Elinor Ostrom on Governing the Commons
April 6, 2010 by marc
Governing the Commons: an important idea for communities and the management of the limited resources for health and wellness along with illness.
Here are Elinor Ostrom list of rules for successful governance of a common pool resource:
1. Clearly defined boundaries
Individuals or households who have rights to withdraw resource units from the CPR must be clearly defined, as must the boundaries of the CPR itself.
2. Congruence between appropriation and provision rules and local conditions
Appropriation rules restricting time, place, technology, and/or quantity of resource units are related to local conditions and to provision rules requireing labor, material, and/or money.
3. Collective-choice arrangements
Most individuals affected by the operational rules can participate in modifying the institutional rules.
4. Monitoring
Monitors, who actively audit CPR conditions and appropriator behavior, are accountable to the appropriators or or the appropriators.
5. Graduated sanctions
Appropriators who violate operational rules are likely to be assessed graduated sanctions (depending on the seriousness and context of the offense) by other appropriators, by officials accountable to the appropriators, or by both.

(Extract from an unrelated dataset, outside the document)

Computed values

PBEsol+DMFT gives CsFeSb (P4/nmm) a maximum PM-phase persistent d-shell moment of 1.654 μB, a max. instantaneous d moment of 2.292 μB and an effective mass enhancement of 3.054. PBEsol+DMFT predicts that Pt12Ni2Ru (I4/m, no. 87) has a maximum PM-phase persistent d-shell moment of 0.380 μB, a max. instantaneous d moment of 1.637 μB and an effective mass enhancement of 1.260. PBEsol+DMFT predicts that Fe3Ni (Immm) (at 4 GPa) has a maximum PM-phase persistent d-shell moment of 1.860 μB and a max. instantaneous d moment of 2.382 μB. PBEsol+DMFT gives MnRuBr6 (C2/m, no. 12) (-2.4% biaxial (010) strain at constant perpendicular cell length) a maximum PM-phase persistent d-shell moment of 4.773 μB and a max. instantaneous d moment of 4.796 μB. PBEsol+DMFT predicts that Ba3Fe2SnO9 (P-3m1, no. 164) has a maximum PM-phase persistent d-shell moment of 3.878 μB and a max. instantaneous d moment of 4.025 μB. PBEsol+DMFT predicts that CuMoSe4 (P-1, no. 2) has a maximum PM-phase persistent d-shell moment of 0.230 μB, a max. instantaneous d moment of 1.802 μB and an effective mass enhancement of 1.125. PBEsol+DMFT gives Ti4N3SO (Cm) a maximum PM-phase persistent d-shell moment of 0.119 μB, a max. instantaneous d moment of 1.442 μB and an effective mass enhancement of 1.183. PBEsol+DMFT gives Ni2GeO4 (Fd-3m, no. 227) a maximum PM-phase persistent d-shell moment of 1.874 μB and a max. instantaneous d moment of 1.907 μB. PBEsol+DMFT predicts that A15 Nb3Ge ((111) biaxial strain, ε = -1.5%) has a maximum PM-phase persistent d-shell moment of 0.140 μB, a max. instantaneous d moment of 1.726 μB and an effective mass enhancement of 1.117. PBEsol+DMFT predicts that NiNb2O6 (Cmmm, no. 65) (remark: not the ground state) has a maximum PM-phase persistent d-shell moment of 1.841 μB and a max. instantaneous d moment of 1.889 μB. PBEsol+DMFT gives Hf2VS2Se4 (Cm, no. 8) ((001) biaxial strain, ε = +1%) a maximum PM-phase persistent d-shell moment of 1.223 μB, a max. instantaneous d moment of 2.011 μB and an effective mass enhancement of 2.118. PBEsol+DMFT gives Co3PtCu (R3m, no. 160) (at a pressure of 2.5 GPa) a maximum PM-phase persistent d-shell moment of 1.288 μB, a max. instantaneous d moment of 1.773 μB and an effective mass enhancement of 3.000. PBEsol+DMFT gives SnHfMoSe6 (P3m1, no. 156) a maximum PM-phase persistent d-shell moment of 0.596 μB, a max. instantaneous d moment of 1.988 μB and an effective mass enhancement of 1.498. PBEsol+DMFT predicts that Mn2Fe2Co3 (R3m, no. 160) has a maximum PM-phase persistent d-shell moment of 1.261 μB, a max. instantaneous d moment of 2.173 μB and an effective mass enhancement of 2.063. PBEsol+DMFT gives Mg2MnAs2O8 (P-1, no. 2) a maximum PM-phase persistent d-shell moment of 4.845 μB and a max. instantaneous d moment of 4.861 μB. PBEsol+DMFT predicts that LiCa2RuO6 (I4/m) (+0.8% uniaxial strain along [110]) has a maximum PM-phase persistent d-shell moment of 0.525 μB, a max. instantaneous d moment of 1.751 μB and an effective mass enhancement of 1.336. PBEsol+DMFT predicts that Mn4PAs3 (Pm) (+3.6% uniaxial strain along [001]) has a maximum PM-phase persistent d-shell moment of 1.477 μB, a max. instantaneous d moment of 2.354 μB and an effective mass enhancement of 2.981. PBEsol+DMFT gives MnOBr (Pmmn) a maximum PM-phase persistent d-shell moment of 3.918 μB and a max. instantaneous d moment of 3.998 μB. PBEsol+DMFT gives corundum-type Ti2O3 (+3% axial strain in the [1-100] direction) a maximum PM-phase persistent d-shell moment of 0.158 μB, a max. instantaneous d moment of 1.325 μB and an effective mass enhancement of 1.356. PBEsol+DMFT predicts that Heusler TiCo2Ge has a maximum PM-phase persistent d-shell moment of 0.508 μB, a max. instantaneous d moment of 1.437 μB and an effective mass enhancement of 1.928. PBEsol+DMFT gives orthorhombic MnAl6 (-1.5% axial strain in the [001] direction) a maximum PM-phase persistent d-shell moment of 0.225 μB, a max. instantaneous d moment of 1.883 μB and an effective mass enhancement of 1.200. PBEsol+DMFT gives CoNi2In (I-4m2, no. 119) a maximum PM-phase persistent d-shell moment of 1.166 μB, a max. instantaneous d moment of 1.668 μB and an effective mass enhancement of 3.086. PBEsol+DMFT predicts that Ni3GeS4 (Pc, no. 7) has a maximum PM-phase persistent d-shell moment of 0.341 μB, a max. instantaneous d moment of 1.067 μB and an effective mass enhancement of 1.825. PBEsol+DMFT predicts that VFeIrNi (Pmmm, no. 47) ((001) biaxial strain, ε = +1%) has a maximum PM-phase persistent d-shell moment of 1.069 μB, a max. instantaneous d moment of 2.055 μB and an effective mass enhancement of 2.041.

6. Conflict-resolution mechanisms
Appropriators and their officials have rapid access to low-cost local arenas to resolve conflicts among appropriators or between appropriators and officials.
7. Minimal recognition of rights to organize
The rights of appropriators to devise their own institutions are not challenged by external governmental authorities.
8. Nested enterprises (CPRs that are parts of larger systems).
Appropriation (Rule 1), provision (Rule 2), monitoring (Rule 4), enforcement (Rule 5), conflict resolution Rule 6), and governance activities (Rules 3 & 7) are organized in multiple layers of nested enterprises.